I can answer a few though:

 XML Character Encoding is declared as <?xml version="1.0" encoding="UTF-8"?>

This is the XPATH I'm using

//code salient points
#dim tDocument as %XML.XPATH.Document
Set tSC=##class(%XML.XPATH.Document).CreateFromString(pXML,.tDocument)
Set tSC=tDocument.EvaluateExpression(pContext, pExpression,.tResults)

The XML response is being retrieved in the form of a string from Operation with an EnsLib.SOAP.OutboundAdapter adapater, and here's the salient code

// Salient code
set ..Adapter.WebServiceURL  = ..URL
Set ..Adapter.WebServiceClientClass = "rocessMessageSoap"
Set tSC = ..Adapter.InvokeMethod("ProcessMessage",.ProcessMessageResult,tRequestMessage.requestMessageXml)  Quit:$$$ISERR(tSC) tSC
Set tSC = tRequestMessage.NewResponse(.pResponse)  Quit:$$$ISERR(tSC) tSC
Set pResponse.ProcessMessageResult=$get(ProcessMessageResult)
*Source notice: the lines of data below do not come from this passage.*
Calculated properties

HfSiS [P4/nmm] / r²SCAN+rVV10 / volume 16.4 Å³/atom; vs expt.: volume = 16.52 Å³/atom (diffraction)
trigonal HfTa2C2Si [P-3m1], at 10 GPa / PBEsol / volume 12.7 Å³/atom
InGa4AlN6 [P3m1] / PBEsol / volume 11.9 Å³/atom
orthorhombic LiBiZr2O6 [Pmm2] / MACE-MPA-0+D3(BJ) (machine-learned potential) / volume 14.5 Å³/atom
Al2PSb [R3m], +1.6% biaxial strain in the (0001) plane / PBEsol / volume 25.2 Å³/atom
SiGe3 [P-4m2] / PBEsol / volume 22.0 Å³/atom
orthorhombic W2MoVS8 [Pmm2], +0.75% biaxial strain parallel to (010) / LDA / volume 16.8 Å³/atom
Co3NiSi4 [R3], at 1.5 GPa / r2SCAN / volume 10.6 Å³/atom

//where pResponse.ProcessMessageResult contains the XML response we are analysing

It seems that character 8211 (en dash) is not utf-8 but utf-16, google is your best friend and I'm not an expert in unicode, utf-8, utf-16 etc.! 😊

Set xml="<?xml version=""1.0"" encoding=""UTF-8""?>"
Set xml=xml_"<Text>This is n-dash "_$wc(8211)_" in xml</Text>"
Set xml=$ZCONVERT(xml,"O","UTF8")
Set sc=##class(%XML.XPATH.Document).CreateFromString(xml, .xmlDoc)
Write sc
Set sc=xmlDoc.EvaluateExpression("/Text","text()",.result)
Write result.GetAt(1).Value,!

Result:

This is n-dash – in xml

Enrico